The information will help NASA verify data that its satellites glean daily, extend the product to depth, and help improve currently used algorithms.
In keeping with SOCCOM’s knowledge sharing, or “broader impacts,” component, all the information collected will be freely available to the public, researchers and industry.
SOCCOM will provide direct observations to further understand the importance of the Southern Ocean as suggested by models and ocean studies. Aside from carbon and heat uptake, models have indicated the Southern Ocean delivers nutrients to lower-latitude surface waters that are critical to ocean ecosystems around the world.
In addition, the impacts of ocean acidification as levels of carbon dioxide in the atmosphere increase are projected to be most severe in the Southern Ocean.
Boss says the Southern Ocean — the second smallest of the planet’s five primary oceans — has a disproportionate role in climate regulation. Carbon stored deep in the ocean comes to the surface here and some is released into the atmosphere — however, given the increase in atmospheric CO2 in past decades, much less is released than would be expected.
He says there is still much to learn about this ocean’s significant role in climate regulation.
“It’s a hard area to study,” Boss says of the ocean that encircles Antarctica. “Because there are no barriers, the current is extremely strong. It has some of the roughest seas in the world.”
Other than administering the project, Sarmiento and other Princeton researchers will co-lead the modeling and broader impacts components, as well as coordinated data management. Researchers from NOAA’s Geophysical Fluid Dynamics Laboratory housed on Princeton’s Forrestal Campus will carry out high-resolution earth-system simulations in support of the modeling effort, which is led by the University of Arizona and includes collaborators from the University of Miami.

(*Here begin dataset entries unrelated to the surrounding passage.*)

{"compound": "manganese iron ruthenium arsenide (Mn₃Fe₂RuAs₃)", "space_group": "Amm2", "method": "LDA", "remark": "doubtful: it includes the strain energy of another functional's geometry", "formation energy [eV per atom]": -0.05}
{"compound": "alpha-quartz SiO2", "space_group": "P3221", "method": "rigid-ion Morse (force field)", "volume [Å³ per atom]": 12.7, "experiment": "volume = 12.55 Å³/atom (diffraction)"}
{"compound": "VNb₄Ta₃C₅N₃", "space_group": "Cm", "method": "GGA-PBEsol", "volume [Å³ per atom]": 10.8}
{"compound": "L12 ScAl3", "space_group": "Pm-3m", "system": "(111) surface, 7.1 Å film", "method": "GGA-PBEsol", "mean distance to the nearest neighbour [Å]": 2.832, "distance between the film's outermost nuclei [Å]": 4.915, "shortest distance between two atoms [Å]": 2.819}
{"compound": "ZrGeO4", "space_group": "I41/a", "system": "(001) surface, 13.2 Å film", "method": "PET-OMat-S+D3(BJ) (machine-learned potential)", "surface energy [J/m²]": 1.22}
{"compound": "Hf₃C₂N(001)", "space_group": "Immm", "system": "thickness t = 14.6 Å", "method": "GGA-PBE", "density of states within about 0.2 eV of the Fermi level [states/eV per atom]": 0.352}
{"compound": "Ge₃C", "space_group": "P6₃mc", "system": "neutral germanium vacancy (next to 1 C), 32-atom supercell, Ge-rich conditions", "method": "PBE+D3", "remark": "doubtful: it includes the strain energy of another functional's geometry", "formation energy [eV]": -0.41}
{"compound": "Ru-Co-Al compound RuCoAl₄", "space_group": "R3̄m", "system": "(112̄0)-oriented surface, thickness t = 8.1 Å", "method": "GGA-PBEsol", "work function [eV]": 4.49}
Computed values

According to HSE06, a freestanding sheet of SnTiTeS$_3$ (at the lattice parameters of ZrSnTeS$_3$) (remark: doubtful) has a workfunction of 5.89 eV.
According to PBEsol, V$_2$ZnMg$_3$O$_8$ (R$\bar{3}$m, No. 166) (-1.2% strain applied along the [0001] axis) has a largest atomic spin magnetic moment of 0.961 Bohr magnetons, an elastic strain energy of 1.078 meV atom⁻¹ and a uniaxial stress (tension positive) of -2.535 GPa.
According to PBEsol, CoRuBi$_2$O$_6$ (C2/m, No. 12) has a volume per atom of 11.7 Å³/atom.
According to EAM (force field), CuNiCo (P3m1, No. 156) (under an applied pressure of 12 GPa) has a volume per atom of 10.6 Å³/atom.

Calculated properties

Task: estimate the r²SCAN result for In₂Cd₂PdNiLi₂ in #115.
Answer: 400–700 nm absorption cross section per volume of a sphere in water in the small-particle limit 20 μm²/μm³ and 700–1350 nm absorption cross section per volume of a sphere in water in the small-particle limit 5.5 μm²/μm³

Task: estimate the r²SCAN result for Zn₂AgMg₄Sr in #166.
Answer: 400–700 nm absorption cross section per volume of a sphere in water in the small-particle limit 14 μm²/μm³ and 700–1350 nm absorption cross section per volume of a sphere in water in the small-particle limit 3.4 μm²/μm³

Task: estimate the r²SCAN result for InIrTi₂ in #123.
Answer: 400–700 nm absorption cross section per volume of a sphere in water in the small-particle limit 10 μm²/μm³ and 700–1350 nm absorption cross section per volume of a sphere in water in the small-particle limit 3.0 μm²/μm³

Q: What does r²SCAN give for Ag₃CaSb₂ in #71?
A: The 400–700 nm absorption cross section per volume of a sphere in water in the small-particle limit is 9.6 μm²/μm³ and the 700–1350 nm absorption cross section per volume of a sphere in water in the small-particle limit is 2.9 μm²/μm³.

Q: What does r²SCAN give for Sn₂RuMg₈ in #71?
A: The 400–700 nm absorption cross section per volume of a sphere in water in the small-particle limit is 9.3 μm²/μm³ and the 700–1350 nm absorption cross section per volume of a sphere in water in the small-particle limit is 4.4 μm²/μm³.

Q: What does r²SCAN give for Ru₅ZrSc₂B₂ in #127?
A: The 400–700 nm absorption cross section per volume of a sphere in water in the small-particle limit is 11 μm²/μm³ and the 700–1350 nm absorption cross section per volume of a sphere in water in the small-particle limit is 6.8 μm²/μm³.

Q: What does r²SCAN give for Pt₅RhHf₂ in #55?
A: The 400–700 nm absorption cross section per volume of a sphere in water in the small-particle limit is 7.2 μm²/μm³ and the 700–1350 nm absorption cross section per volume of a sphere in water in the small-particle limit is 2.8 μm²/μm³.

Task: estimate the r²SCAN result for AgMgCa₆ in #139.
Answer: 400–700 nm absorption cross section per volume of a sphere in water in the small-particle limit 65 μm²/μm³ and 700–1350 nm absorption cross section per volume of a sphere in water in the small-particle limit 4.7 μm²/μm³

Q: What does r²SCAN give for Pt₂Rh₄Sc₂B in #139?
A: The 400–700 nm absorption cross section per volume of a sphere in water in the small-particle limit is 10 μm²/μm³ and the 700–1350 nm absorption cross section per volume of a sphere in water in the small-particle limit is 5.8 μm²/μm³.

Q: What does r²SCAN give for SnGa₂Zn in #63?
A: The 400–700 nm absorption cross section per volume of a sphere in water in the small-particle limit is 3.5 μm²/μm³ and the 700–1350 nm absorption cross section per volume of a sphere in water in the small-particle limit is 1.2 μm²/μm³.

Q: What does r²SCAN give for Zn₂AgCa₃ in #123?
A: The 400–700 nm absorption cross section per volume of a sphere in water in the small-particle limit is 39 μm²/μm³ and the 700–1350 nm absorption cross section per volume of a sphere in water in the small-particle limit is 4.2 μm²/μm³.

Q: What does r²SCAN give for Y3Pd4Si4 in Immm?
A: The 400–700 nm absorption cross section per volume of a sphere in water in the small-particle limit is 27 μm²/μm³ and the 700–1350 nm absorption cross section per volume of a sphere in water in the small-particle limit is 7.4 μm²/μm³.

[HSE06] trigonal Sr9Pb3O2 (P-3m1): calculated minimum direct band gap = 0.33 eV, bandgap calculated with spin–orbit coupling (SOC) = 0.00 eV
[HSE06] cubic ordered In0.25Al0.75As (P-43m): calculated minimum direct band gap = 2.18 eV, bandgap calculated with spin–orbit coupling (SOC) = 2.06 eV
[HSE06] rhombohedral CaHgO2 (R-3m): calculated minimum direct band gap = 4.25 eV, bandgap calculated with spin–orbit coupling (SOC) = 3.74 eV
[HSEsol] cubic Ba2MgTeO6 (Fm-3m): calculated minimum direct band gap = 4.29 eV, volumetric mass density = 6.66 g/cm3, signed distance to the hull of all other phases (positive above) = -82 meV per atom
[HSE06] orthorhombic Te2SO7 (Pmn21): calculated minimum direct band gap = 4.98 eV
[HSE06] hexagonal ErNbN2 (P63/mmc) (remark: 4f levels left out): calculated minimum direct band gap = 0.76 eV, bandgap calculated with spin–orbit coupling (SOC) = 0.48 eV
[HSE06] ZnBeSi2N4 (Pc): calculated minimum direct band gap = 5.98 eV
[HSE06] hexagonal SrTa4O11 (P6322): calculated minimum direct band gap = 5.21 eV, bandgap calculated with spin–orbit coupling (SOC) = 4.88 eV
[HSE06] delafossite YCuO2 (R-3m): calculated minimum direct band gap = 4.01 eV, bandgap calculated with spin–orbit coupling (SOC) = 3.90 eV [experimental value: YCuO2 (phase not stated): optical gap = 3.5 eV]
[HSE06] tetragonal ordered K0.5Li0.5Te (I-4m2): calculated minimum direct band gap = 1.12 eV, bandgap calculated with spin–orbit coupling (SOC) = 0.84 eV
[HSE06] monoclinic ZnAu2F8 (P21/c): calculated minimum direct band gap = 4.00 eV
[HSE06] tetragonal Sb3O2S3 (I4/mmm): calculated minimum direct band gap = 0.43 eV, bandgap calculated with spin–orbit coupling (SOC) = 0.26 eV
First-principles data

Q: What does MS-B86bl give for Sc4SbTe3 (Cmmm)?
A: The density of states within about 0.4 eV of the Fermi level is 0.604 states/eV per atom.

Task: estimate the optB88-vdW result for CaZn (P4/mmm).
Answer: density of states within about 0.4 eV of the Fermi level 0.636 states/eV per atom

Task: estimate the HSE06 result for Ta6CrOsRu4 (Immm) (pressure: 1.5 GPa).
Answer: density of states within about 0.4 eV of the Fermi level 0.626 states/eV per atom

Task: estimate the r²SCAN result for SnPbGe2 (Cm).
Answer: density of states within about 0.4 eV of the Fermi level 0.102 states/eV per atom and energy relative to the Pmc21 order 3.197 meV/atom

The floats will be constructed at the University of Washington with sensors from the Monterey Bay Aquarium Research Institute; NOAA’s Climate Program Office will provide half of the basic Argo floats. Float deployment, observation analysis and data assimilation will be led by the Scripps Institution of Oceanography at the University of California-San Diego. Climate Central, a nonprofit science and journalism organization based in Princeton, will oversee the broader-impacts component. Researchers from Oregon State University and NOAA will develop the floats’ carbon algorithms.